**Quoted passage:**
*** Block opens ***

Plot the training results. The blue shading is the data transfer time


In [25]:
fig, ax = plt.subplots()

ax.fill_between(results['n'], results['lolopy_train_transfer'], 0.001, alpha=0.1)

ax.loglog(results['n'], results['lolopy_train'], 'r', label='lolopy')
ax.loglog(results['n'], results['scala_train'], 'b--', label='lolo')
ax.loglog(results['n'], results['sklearn_fit'], 'g:', label='sklearn')

ax.set_ylim(0.005, max(ax.get_ylim()))

ax.set_xlabel('Training Set Size')
ax.set_ylabel('Train Time (s)')

ax.legend()
fig.set_size_inches(3.5, 2.5)
fig.tight_layout()
fig.savefig('training-performance.png')


Plot the evaluation speed. Note that the number of trees scales with the training set size (hence the decrease in speed with training set size)

*** Block closes ***

**Your objective:**
Answer these from the passage on plotting training results and evaluation speed:
(a) What does the blue shading represent?
(b) Under what file name is the figure saved?
(c) What does the number of trees scale with?

**Source data:**
*** Block opens ***

0.8831], ["Si", 0.6996, 0.9032, 0.9359], ["O", 0.3159, 0.1372, 0.7518], ["O", 0.7337, 0.3059, 0.6627], ["O", 0.8671, 0.5819, 0.5717], ["Si", 0.3588, 0.7704, 0.5537], ["O", 0.5461, 0.4145, 0.723], ["O", 0.0606, 0.2889, 0.9527], ["Si", 0.0959, 0.5995, 0.4884], ["O", 0.4188, 0.2515, 0.4814], ["O", 0.6136, 0.0747, 0.5061], ["O", 0.4756, 0.8044, 0.7528], ["O", 0.8025, 0.4944, 0.6335], ["O", 0.0433, 0.884, 0.816], ["O", 0.6181, 0.6598, 0.789], ["O", 0.8485, 0.397, 0.5082], ["O", 0.8517, 0.3649, 0.9837], ["O", 0.337, 0.4761, 0.5604], ["O", 0.8622, 0.4047, 0.4321], ["O", 0.4256, 0.1854, 0.8162], ["O", 0.8248, 0.8737, 0.8137], ["O", 0.307, 0.5433, 0.9139], ["Si", 0.2497, 0.5455, 0.7463], ["Si", 0.3349, 0.6566, 0.8129], ["Si", 0.9907, 0.7018, 0.9058], ["O", 0.3813, 0.4296, 0.9736], ["O", 0.6097, 0.9143, 0.8218], ["O", 0.1427, 0.5455, 0.5273], ["O", 0.6975, 0.6823, 0.6113], ["Si", 0.7966, 0.3147, 0.8864], ["O", 0.0243, 0.0137, 0.461], ["B", 0.8863, 0.6923, 0.4855], ["O", 0.6629, 0.3948, 0.7775], ["Si", 0.8839, 0.4676, 0.4724], ["O", 0.4869, 0.1944, 0.8813], ["O", 0.1387, 0.2763, 0.6444], ["Si", 0.6297, 0.6431, 0.953], ["O", 0.9445, 0.6316, 0.7265], ["O", 0.6932, 0.8325, 0.7547], ["O", 0.4448, 0.855, 0.577], ["O", 0.6276, 0.342, 0.4672], ["O", 0.3023, 0.7813, 0.7959], ["O", 0.1877, 0.6473, 0.4601], ["O", 0.4274, 0.6619, 0.5362], ["Si", 0.7494, 0.1057, 0.5055], ["O", 0.2213, 0.4108, 0.7508], ["O", 0.9948, 0.6935, 0.4972], ["O", 0.7235, 0.0451, 0.7731], ["O", 0.5216, 0.2276, 0.9561], ["O", 0.0079, 0.805, 0.9362], ["O", 0.3467, 0.9276, 0.9352], ["O", 0.3036, 0.8526, 0.635], ["Si", 0.9432, 0.0809, 0.6219], ["O", 0.5726, 0.5293, 0.6561], ["O", 0.9971, 0.1203, 0.6617], ["O", 0.9839, 0.2398, 0.5301], ["O", 0.0214, 0.4965, 0.4656], ["Si", 0.4341, 0.8385, 0.6237], ["B", 0.0541, 0.1777, 0.5537], ["Si", 0.8941, 0.477, 0.6003], ["O", 0.7227, 0.5435, 0.9429], ["O", 0.9549, 0.0011, 0.8976], ["Si", 0.7945, 0.4235, 0.6723], ["O", 0.3547, 0.8586, 0.4347], ["O", 0.8122, 0.9875, 0.5192], ["O", 0.6157, 0.2291, 0.7423], ["O", 0.1448, 0.6305, 0.7587], ["O", 0.3472, 0.5699, 0.7778], ["B", 0.6075, 0.3447, 0.7474], ["O", 0.1085, 0.1622, 0.9035], ["O", 0.3993, 0.9768, 0.7952], ["O", 0.5455, 0.539, 0.5832]]}, "definitions": "The barrier for holes is the channel's valence edge less the insulator's, and that for electrons is the insulator's conduction edge less the channel's. By our own rule, the glass's valence edge passes over one filled level for every 20 anions, which in oxides usually puts it 0.2 to 0.7 eV under the highest, and with nitrogen can put it further. Its conduction edge passes over up to as many empty levels that are spread over fewer than ten atoms.", "run_times": ["r²SCAN and HSE06 on the channel's crystal in our DFT code (8 atoms): 279 s on 16 vCPUs (AMD EPYC).", "melt, quench and vibrations of the glass with PET-MAD, 6 runs (116 atoms): 1,017 to 2,958 s each on 4 vCPUs (AMD EPYC, Intel Xeon).", "r²SCAN relaxation of the glass in our DFT code, 6 runs (116 atoms): 87 to 425 s each on 16 vCPUs (AMD EPYC, Intel Xeon).", "levels of the glass in our DFT code, once with HSE06 and twice with dielectric-dependent PBE0, 6 runs (116 atoms): 215 to 599 s each on 16 vCPUs (AMD EPYC, Intel Xeon).", "melt and quench of the insulator on the channel with PET-MAD, 10 runs (274 atoms): 664 to 2,406 s each on 16 vCPUs (AMD EPYC, Intel Xeon).", "r²SCAN relaxation of the stack in our DFT code, 10 runs (274 atoms): 222 to 612 s each on 16 vCPUs (AMD EPYC, Intel Xeon)."]}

*** Block closes ***

**Response to the task:**
(a) The data transfer time
(b) training-performance.png
(c) The training set size